Class 2: kernel interfaces

Date: 06.03.2018

System calls in the Linux kernel

What is a system call?

System calls (syscalls) are a mechanism that allows processes operating in the user space to request certain functions from the kernel.

Syscalls is the main mechanism of communication of user processes with the outside world – the only thing that a program that does not use syscalls can do is hang or cause a runtime error.

The mechanism of calling syscalls from the user level varies for each architecture, and sometimes even for processors and / or kernel versions within a single architecture. Usually, this is done using an assembler instruction specially designed for this purpose.
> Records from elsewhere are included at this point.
Surrogate-model predictions

When oxygen-site sulfur next to silicon-site phosphorus in α-quartz SiO₂ is calculated with ML-predicted HSE06 hybrid DFT, the pair binding energy for neutral defects (positive means attraction) is 0.74 eV.
When an interstitial lithium atom next to a substitutional nickel dopant in diamond-cubic Ge [Fd3̄m] is calculated with surrogate HSE06 hybrid DFT, the pair binding energy for Ni_{Ge} (q = 0) + Liᵢ (q = +1) → (Ni_{Ge}–Liᵢ) (q = +1) (positive means attraction) is 0.29 eV.
We ran ML-predicted HSE06 hybrid DFT on interstitial Cu next to interstitial Li in rutile TiO2 [P42/mnm] and found that its pair binding energy for Fermi level in the middle of the gap (positive means attraction) is 0.11 eV.
We ran estimated HSE06 hybrid DFT on interstitial C next to interstitial K in alpha-Al2O3 [R-3c] and found that its pair binding energy for Cᵢ (q = 0) + Kᵢ (q = +1) → (Cᵢ–Kᵢ) (q = +1) (positive means attraction) is 0.57 eV.
When a substitutional tin dopant next to a substitutional magnesium dopant in Si-I is calculated with ML-HSE06 hybrid DFT, the pair binding energy for neutral defects (positive means attraction) is 0.61 eV.
When zirconium-site tantalum next to zirconium-site aluminum in monoclinic ZrO₂ [P2₁/c] is calculated with ML-estimated HSE06 hybrid DFT, the pair binding energy for Al_{Zr} (q = -1) + Ta_{Zr} (q = 0) → (Al_{Zr}–Ta_{Zr}) (q = -1) (positive means attraction) is 0.09 eV.
When Al on Ga's site next to Se on N's site in wurtzite GaN [P63mc] is calculated with ML-estimated HSE06 hybrid DFT, the pair binding energy for neutral defects (positive means attraction) is -0.09 eV.
When indium-site beryllium next to indium-site boron in zinc-blende InP is calculated with estimated HSE06 hybrid DFT, the pair binding energy for neutral defects (positive means attraction) is -0.16 eV.
We ran ML-estimated HSE06 hybrid DFT on S on Ge's site next to interstitial H in zinc-blende SiGe [F-43m] (an ordered alloy) and found that its pair binding energy for Fermi level at the conduction band minimum (positive means attraction) is 0.79 eV.
We ran estimated HSE06 hybrid DFT on boron-site calcium next to boron-site aluminum in hexagonal BN and found that its pair binding energy for Al_{B} (q = 0) + Ca_{B} (q = +1) → (Al_{B}–Ca_{B}) (q = +1) (positive means attraction) is 0.99 eV.
We ran ML-estimated HSE06 hybrid DFT on an interstitial nitrogen atom next to oxygen-site sulfur in HfO₂ (hafnium oxide) [Pca2₁] and found that its pair binding energy for S_{O} (q = +2) + Nᵢ (q = +1) → (S_{O}–Nᵢ) (q = +3) (positive means attraction) is 1.03 eV.
We ran ML-HSE06 hybrid DFT on an interstitial hydrogen atom next to carbon-site chlorine in 3C-SiC [F4̄3m] and found that its pair binding energy for Cl_{C} (q = +1) + Hᵢ (q = +1) → (Cl_{C}–Hᵢ) (q = +2) (positive means attraction) is 1.89 eV.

Syscalls are identified by numbers. Their exact list and numbering depends on architecture - you can view it in the file /usr/include/asm/unistd*.h or arch/*/include/uapi/asm/unistd*.h

Before calling a syscall, you should put its number and parameters in certain fixed registers of the processor. After the call, the result or error code is also available in a register.

A value returned from the kernel in the range [-4096, -1] means an error and is a negated standard error code (list in asm-generic/errno.h and asm-generic/errno-base.h) . Other values mean success and their meaning depends on the syscall.

System calls on the x86_64 architecture

The only native mechanism of system calls on the x86_64 architecture is the syscall instruction. The call takes place as follows:

  • the syscall number is passed in rax.
  • parameters are passed in: rdi, rsi, rdx, r10, r8, r9 (in this order).
  • the syscall instruction is called.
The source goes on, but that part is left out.